While chatting with the Bluegills at their home on New Year's Eve, I drunkenly spotted a 3-CD set that piqued my curiosity. It proves to be a better story that I would have imagined, as relayed to me by Bluegill and described here:
WORK HARD, PLAY HARD, PRAY HARD : HARD TIME, GOOD TIME & END TIME MUSIC, 1923-1936
Work, play, pray – the lifecycle of the rural America that created our greatest generation of country music, 1923 to 1936. These volumes survey songs of labor and occupation, hardship and loss; dance tunes, comic numbers, and novelties that provided distraction and fun; and the hymns and sacred pieces that reached beyond the raw material of daily existence for something enduring. Work Hard, Play Hard, Pray Hard features 19 previously un-reissued sides and is largely drawn from the collection of the late Don Wahle of Louisville, Kentucky. A hillbilly 78 collector for many years, his records were hours away from the dump when producer Nathan Salsburg recovered them. Compiled and annotated by Salsburg with accompanying essays by Sarah Bryan (editor of the Old Time Herald), Amanda Petrusich (New York Times; author of It Still Moves), and John Jeremiah Sullivan(Southern editor of the Paris Review; author of Blood Horses and the essay collection Pulphead).
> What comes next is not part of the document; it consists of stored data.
Experimental results

Ho (standard sublimation enthalpy at 298 K, derived from high-temperature vapour data, 298 K) | measured | cohesive energy 69.5 kcal/mol
Y (heat of atomization, 300 K) | measured | cohesive energy 98 kcal/mol
CdS | measured | cohesive energy 132 kcal/mol
Cu (heat of sublimation at melting point) | measured | cohesive energy 78.7 kcal/mol
CdS | measured | cohesive energy 131.6 kcal/mol
Au (sublimation enthalpy at 298 K, 298 K) | measured | cohesive energy 88.3 kcal/mol
Na | measured | cohesive energy 25.9 kcal/mol
In (sublimation energy, 0 K) | measured | cohesive energy 57 kcal/mol
As (standard heat of formation of monatomic gas, 298 K) | measured | cohesive energy 72.3 kcal/mol
Mg (heat of formation of gaseous atoms) | measured | cohesive energy 35 kcal/mol
Ba (heat of formation of gaseous atoms) | measured | cohesive energy 42 kcal/mol
Ge (298 K) | measured | cohesive energy 85 kcal/mol
Sb | measured | cohesive energy 60.8 kcal/mol
Ca (α, sublimation enthalpy at 298 K, 298 K) | measured | cohesive energy 42.6 kcal/mol
Na (latent heat of vaporization) | measured | cohesive energy 26.2 kcal/mol
ZnSe (atomization energy per formula unit) | measured | cohesive energy 119.2 kcal/mol
Fe (heat of sublimation at 25 C, 298 K) | measured | cohesive energy 100 kcal/mol
Fe (α, heat of sublimation) | measured | cohesive energy 96 kcal/mol
Li (bcc, enthalpy of atomization at 298 K, 298 K) | measured | cohesive energy 38.6 kcal/mol
Si (heat of sublimation) | measured | cohesive energy 108.4 kcal/mol
Sr (heat of atomisation) | measured | cohesive energy 39.1 kcal/mol
Ar (Fm-3m, fcc, 0 K) | measured | cohesive energy 1.846 kcal/mol
Ba (enthalpy of atomisation at 298 K, not 0 K, 298 K) | measured | cohesive energy 41.96 kcal/mol
Bi (atomisation enthalpy at 300 K, 300 K) | measured | cohesive energy 50 kcal/mol
Eu (Im-3m, bcc, heat of sublimation at 25 C, 298 K) | measured | cohesive energy 42.5 kcal/mol
Nb (Im-3m, bcc, heat of sublimation) | measured | cohesive energy 170.9 kcal/mol
Ir (enthalpy of atomization at 300 K, 300 K) | measured | cohesive energy 159 kcal/mol
Y | measured | cohesive energy 101.5 kcal/mol
Sm (sublimation enthalpy at 0 K, 0 K) | measured | cohesive energy 50 kcal/mol
Cu (enthalpy of atomisation at 298 K, 298.15 K) | measured | cohesive energy 80.6 kcal/mol
Au (enthalpy of atomization at 300 K, 300 K) | measured | cohesive energy 88 kcal/mol
Si (enthalpy of formation of gaseous atoms, 298 K) | measured | cohesive energy 108.9 kcal/mol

| Material | Eg (eV) |
|---|---|
| MgSiN₂ | 5.6 |
| Ge0.8Si0.2 | 0.86 |
| Mn₃Si | 0 |
| CePt₂Si₂ | 0 |
| BaMg₃SiN₄ | 4.0 |
| Mn₁₅Si₂₆ | 0.7 |
| Li₂CdSiS₄ | 3.76 |
| Cu₂MgSiS₄ | 3.2 |
| Al₂(FeSi)₃ | 0.18 |
| Nb₄NiSi | 0 |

Fascinating stuff, and all the dissidents present last evening instinctively recognized the uncanny metaphorical relevance of hard times, good times and especially end times as these concepts pertain to the white bread bicentennial celebrations we're about to endure in New Albany this coming year. Let's just say that it gave us some ideas for agitprop. While you're digesting these and other "fun" times, learn more about the man who compiled the set, Nathan Salsburg.
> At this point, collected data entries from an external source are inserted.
Laboratory data

compound	value (lab-measured) [1e-6 1/K]
Ti (P6/mmm): Constant term a of the linear fit alpha_V = a + b*T (T in K) to the volumetric thermal expansion coefficient of omega-Ti held at 8.1 GPa; uncertainty 3.5e-6 1/K. It is the fit's intercept, to be used with b = 2.8e-8 1/K^2, not the coefficient at any measured temperature; positive means expansion on heating	6.5
LaNbO4 (I41/a, polycrystal, 99% dense): Mean linear thermal expansion coefficient of the tetragonal phase with 5% of Nb replaced by As, above its transition at 433 degC (measured up to 1000 degC)	8.7
SiC (F-43m, 4-layer polytype, in the basal plane, 300 K): Linear thermal expansion coefficient in the basal plane at 300 K of SiC with hexagonal 4H (P63mc) instead of zinc-blende stacking (the hexagonal phase's own value, not a difference)	2.282
SiC (F-43m, 6-layer polytype, along c, 300 K): Linear thermal expansion coefficient along c at 300 K of SiC with hexagonal 6H (P63mc) instead of zinc-blende stacking (the hexagonal phase's own value, not a difference)	2.255
Ti (P63/mmc, polycrystal, in the basal plane, 300 K): Linear thermal expansion coefficient along a of Ti after the change from hcp to the omega phase (P6/mmm), at 300 K and ambient pressure (hcp Ti from the same stock: 9.37e-6 1/K along a)	8.44
Ti (P63/mmc, polycrystal, 300 K): Volume thermal expansion coefficient of Ti after the change from hcp to omega (P6/mmm), at 300 K and ambient pressure (hcp Ti of the same material: 24.67e-6 1/K)	25.09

Q: What magnetic order has been measured for Fe0.378Co0.523Cr0.099?
A: ferromagnetic.

Task: give the experimental result for CaMg2Fe16O27 (W-type hexaferrite).
Answer: magnetic order ferrimagnetic

Q: What magnetic order has been measured for Dy(BrO3)3(H2O)9 (P63/mmc, along c)?
A: ferromagnetic.

Q: What magnetic order has been measured for EuCo2As2 (ThCr2Si2 type, Eu2+ moments, ambient-pressure phase)?
A: antiferromagnetic.

Q: What magnetic order has been measured for FePt (P4/mmm, CuAu type, ordered state)?
A: ferromagnetic.

Q: What magnetic order has been measured for EuH2 (orthorhombic)?
A: ferromagnetic.

Q: What magnetic order has been measured for (NH4)2CuBr4(H2O)2 (tetragonal)?
A: ferromagnetic.

Q: What magnetic order has been measured for TmNiC2?
A: antiferromagnetic.

Q: What magnetic order has been measured for La0.88MnO2.92 (monoclinic)?
A: ferromagnetic.

Q: What magnetic order has been measured for Gd50Ag50 (amorphous, film)?
A: ferromagnetic.

Q: What magnetic order has been measured for MnRuAs (P-62m, Fe2P type)?
A: ferromagnetic.

Q: What magnetic order has been measured for Zr0.9Hf0.1Zn2 (Fd-3m, polycrystal, cubic Laves phase, MgCu2 type, 4.2 K)?
A: ferromagnetic.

ONE OF THE FINEST FINGER-PICKERS TO EMERGE IN RECENT YEARS FROM LOUISVILLE, KY, NATHAN SALSBURG ALSO WORKS AS A CURATOR AND ARCHIVIST FOR THE ALAN LOMAX COLLECTION. RESPONSIBLE FOR CATALOGUING THE THOUSANDS OF HOURS OF INTERNATIONAL FIELD RECORDINGS MADE BY THE INDEFATIGABLE ETHNOMUSICOLOGIST, IT’S A VOCATION RATHER THAN A DAY JOB FOR THIS OLD-TIME MUSIC ENTHUSIAST.
By Melissa Osborne (Wheel Me Out)
What’s the best thing about your line of work? The joy of discovery. It’s like every new singer or song puts a little pin on the map for itself, and makes the world that much more complex and exciting. I also love hearing threads tie together – you know, like the way the Irish Sean Nós singers often finish their songs by speaking their last lines. That shows up occasionally in Canadian ballads too, and those connections—that continuity and influence across time and space—just bring me such happiness.